Re: [PATCH] rev-list: print missing object type with --missing=print-type

Justin Tobler <jltobler@xxxxxxxxx> · Wed, 8 Jan 2025 16:18:35 -0600

On 25/01/08 07:17AM, Junio C Hamano wrote:
> The users need to be told what this "type" information really means,
> as its meaning is quite different from what "git cat-file -t <oid>"
> would give them.  We do not have the object, so we are not learning
> its type from the object itself.  How much trust should the users
> put in this information, for example?
> 
> That comes back to the "where does it come from" that the future
> readers of "git log" and reviewers need to be told by the proposed
> log message.  Knowing the internals, I know you'd be getting it from
> the "containing" objects, e.g., an object name that was found on the
> "parent" object header field of another commit, which is _expected_
> to be a commit, or an object name that was found in a tree entry
> whose mode bits were 100644, which is _expected_ to be a blob, etc.

I'll update the log message in the next version to explain how
information about a missing object gets inferred. As you explained, this
is relying on the containing object to figure this out. This is why for
some missing objects it may not be possible to infer the type. For
example, if a missing object is only reffered to by a reference, there
is not a containing object that can be used.

> There are other places that you _could_ glean information about
> (possibly missing) objects.  An object that is found during
> "rev-list --objects" traversal (which is the topic of this patch
> after all) but turned out to be missing may not just have an
> expected type (because it was found in a tree object that we
> successfully read) but also the full path to the object in the
> top-level tree, for example.
> 
> In modern Git, there are even more places that you may be able to
> use, like commit-graph that not just hints the object itself is a
> commit, but what its parents are and when the commit was created.
> 
> Note that I am not suggesting to implement more code to learn "type"
> information from more places than the current patch is doing.  At
> least not in this iteration of the patch.  What I am getting at is
> that it would help us to avoid unnecessarily limiting ourselves by
> stressing on "type" too much if we at least imagine what the
> possible sources of these extra pieces of information are and what
> they could provide.
> 
> As I suspect that we would want to leave the door open for us to
> extend this later, I would perhaps suggest an output format format
> like:
> 
>     ?<object name> [<token>=<value>]...

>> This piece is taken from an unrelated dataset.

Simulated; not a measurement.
{"formula": "LaCuNb2O7Cl", "space_group": "Pbam", "property": "refractive index and optical absorption", "method": {"name": "r²SCAN by independent particles, moved to HSE06's gap, without excitons, local fields, phonons or spin–orbit coupling", "program": "dft", "known_error": "We have no test on magnets, and in our tests on 54 other crystals with direct gaps over 1.2 eV, it missed the refractive index measured below the gap by 3% on average."}, "notes": ["The onsets share the error of HSE06's gap. In our tests on nine magnetic oxides of copper, HSE06's gap was always wider than the measured one, by 1.4 eV on average.", "The remaining notes are on the crystal's structure and ground state.", "r²SCAN can choose the wrong magnetic order, or give one to a crystal that really has none."], "caution": "Some of these results are doubtful; see the notes after them.", "values": {"refractive_index_at_long_wavelengths": 2.09, "electronic_permittivity": 4.38, "refractive_index_at_589_nm": 2.16, "refractive_index_at_589_nm_by_polarisation": {"along a": 2.11, "along b": 2.18, "along c": 2.2}, "birefringence_at_long_wavelengths": 0.086, "birefringence_at_589_nm": 0.094, "abbe_number": 19, "onset_of_direct_absorption_at_1_per_μm_eV": 3.35, "onset_above_band_gap_eV": 0.49, "onset_of_direct_absorption_at_10_per_μm_eV": 3.44, "direct_absorption_at_589_nm_per_μm": 0, "efficiency_of_an_ideal_solar_cell_0.5_μm_thick_by_direct_absorption_percent": 1.9}, "structure": {"cell": {"a": 7.764, "b": 7.778, "c": 11.745}, "sites": [["La", "4g", 0, 0.2399, 0], ["Cu", "4h", 0.2312, 0.4942, 0.5], ["Nb", "8i", 0.248, 0.5001, 0.1925], ["O", "4e", 0, 0, 0.1793], ["O", "4f", 0, 0.5, 0.138], ["O", "4g", 0.2107, 1, 0], ["O", "8i", 0.2219, 0.4997, 0.3426], ["O", "8i", 0.2499, 0.75, 0.1547], ["Cl", "4h", 0.0749, 0.2317, 0.5]], "relaxed_in": "r²SCAN", "starting_structure": "a calculated one from the Open Quantum Materials Database"}, "ground_state": {"method": "r²SCAN", "program": "dft", "energy_above_hull_meV_per_atom": 30, "magnetic_order": "antiferromagnetic"}, "notes_on_the_results": {"notes": ["Every transition is moved up by 1.77 eV, which makes the least direct gap 2.86 eV, as in HSE06. That is also its band gap.", "The transition across r²SCAN's least direct gap is forbidden or nearly so: its Kane energy 2|p|²/m is under 0.01 eV. The first transition at that point whose mean Kane energy is 1 eV or more lies 2.47 eV higher.", "Direct absorption that is under 1 per μm, but can still matter in a thick piece, begins at the least direct gap of 2.86 eV.", "Some polarisation reaches 1 per μm at 3.31 eV, and at 3.44 eV all of them do, a spread of 0.13 eV. By axis, it is first reached at 3.40 eV along a, 3.44 eV along b and 3.31 eV along c.", "Up to 10 eV, the mean ε₂, smoothed by 0.1 eV, has peaks of 2.0 at 4.0 eV and 6.1 at 7.2 eV.", "Sunlight (AM1.5G) offers 2.7 mA/cm² above the band gap of 2.86 eV, of which a film 500 nm thick on a mirror, with no reflection at its front, absorbs 0.8. With only the radiative loss of a perfect absorber with that gap, a film's efficiency would be 1.9%. That is as uncertain as the absorption near the edge.", "The shift exceeds the gap that it corrects, so the strength of the absorption near the edge is uncertain. Where that absorption is strong, the index is uncertain too, even at long wavelengths. In a magnet one shift for all transitions is crude, and those within an ion's own shell, which colour many such crystals, are missing. r²SCAN misplaces the f levels of La, so the transitions from or to them are unreliable.", "The remaining notes are on the crystal's structure and ground state.", "Without a U, the gap in r²SCAN of a compound with moments on an open d shell can be several times too narrow."]}, "run_times": {"this_property": ["HSE06 single point with band energies (96 atoms, 9 k-points, bands at 3 k-points, spin-polarised): 4.1 min on 32 vCPUs (AMD EPYC).", "r²SCAN single point with independent-particle optics (96 atoms, 32 k-points, 16-point k-mesh for the optics, 892 bands, k·p interpolation between the k-points, spin-polarised): 13 min on 16 vCPUs (AMD EPYC).", "r²SCAN single point with independent-particle optics (96 atoms, 32 k-points, 1 k-point for the optics, 298 empty bands, spin-polarised): 6.7 min on 16 vCPUs (AMD EPYC).", "Together these used 7.4 vCPU-hours."]}}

I think this is a great idea. To select which attributes get printed
with the missing object we could add an option. Something like:

  $ git rev-list --objects --missing=print \
  --missing-attr=path --missing-attr=type

I like the idea of also adding a path attribute, but this raises a
couple of questions. The way `--missing=print` currently works is that
it prints the unique set of missing object IDs. A missing object could
possibly be referenced by multiple trees and thus have multiple valid
paths. There are a couple of different ways this situation could be
handled:

  - We could record each of the encounted paths for an object and print
    out each. Something like: `?<oid> path=foo path=bar`

  - Historically, `--missing=print` would only ever print a single
    instance of the OID, but we could print a missing object with
    multiple paths each on a separate line. Something like this:

      ?e69de29bb2d1d6434b8b29ae775ad8c2e48c5391 path=foo
      ?e69de29bb2d1d6434b8b29ae775ad8c2e48c5391 path=bar

  - We could keep it simple a just report a single path per missing
    object. It doesn't capture the whole picture, but it does provide
    some insight into the missing object.

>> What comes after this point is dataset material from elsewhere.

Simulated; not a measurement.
{"material": "amorphous Ti₀.₇Mg₀.₃O₁.₇ on Ge", "family": "amorphous insulators on silicon, germanium and other cubic channels", "design": {"channel": "Ge", "host": "Ti", "guest": "Mg", "share": 0.3, "nitrogen": 0}, "what": "one periodic stack of amorphous Ti₀.₇Mg₀.₃O₁.₇ and Ge(001), with two interfaces", "formula": "Mg15Ti35Ge88O101", "method": "A stack is periodic, with two abrupt interfaces on Ge(001), and has no native oxide, interlayer, hydrogen or fixed charge. The insulator has just enough extra anions to take the electrons of the faces' cut bonds. The insulator was melted and quenched between the faces by the learned potential PET-MAD, with every mass set to 25 u, under restraints that keep the channel whole, its back bonds free of anions, the anions apart and the film unpolarised. Then r²SCAN relaxed it for up to about eight steps at one k-point, with the channel's inner planes held, and lined up the two sides by the potentials at their atoms. The insulator's edges are medians over 6 cells of the glass alone, which PET-MAD quenched and r²SCAN relaxed. They are from PBE0 with 1/ε∞ of exact exchange, in one snapshot of PET-MAD's zero-point and 300 K vibrations. The channel's edges are HSE06's at r²SCAN's lattice, with the valence edge raised as spin–orbit coupling raises r²SCAN's. The code is our DFT code, but for the channel's lattice and spin–orbit shift and the glass's ε∞, which are VASP's.", "check_against_measurements": {"summary": "This method failed its check, against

Since this missing object type is also inferred from the containing
object, in theory different containing objects could indicate different
types for the missing object. I'm not sure though if this is a scenario
worth accounting for. Maybe it would be fine to rely on a single
containing object to provide the type and assume it is consistent across
the others.

For paths, I'm currently leaning towards having each identified path
printed out as a separate attribute on the same line. For types, I'm
thinking we can just print a single type and assume it is consistent.
I'm certainly open to suggestions though. :)

> where <token> tells what kind of extra information it is.  I expect
> that the initial implementation only knows about "type" as the
> <token>.  For future extensibility, we only need to say that under
> the syntax:
> 
>  (1) How multiple attributes are shown?
>  (2) How would a <value> with SP or LF in it is represented?
> 
> My suggestion is to have multiple <token>=<value> on the same line,
> with a SP in between, and problematic bytes in <value> are quoted,
> using cquote(). i.e. a <token>=<value> whose <value> part does not
> begin with a double-quote ends at the first SP after it, otherwise
> <value> is taken as a C-quoted string inside a pair of double-quote.

Ok, so using a path value as an example, if it contains a SP, or a
special character that would be handled by `quote_c_style()` it should
be wrapped in double-quotes to indicate that it is all part of the
single attribute. That makes sense.

> If you are adventurous, I would not mind seeing "path" implemented
> as another token, since that would be fairly easily obtainable, but
> it does not have to be in the initial attempt.

Handling paths appears pretty straight-forward to add and seems like a
good idea. In my next version I'll also add support for a path
attribute. Thanks for the feedback.

-Justin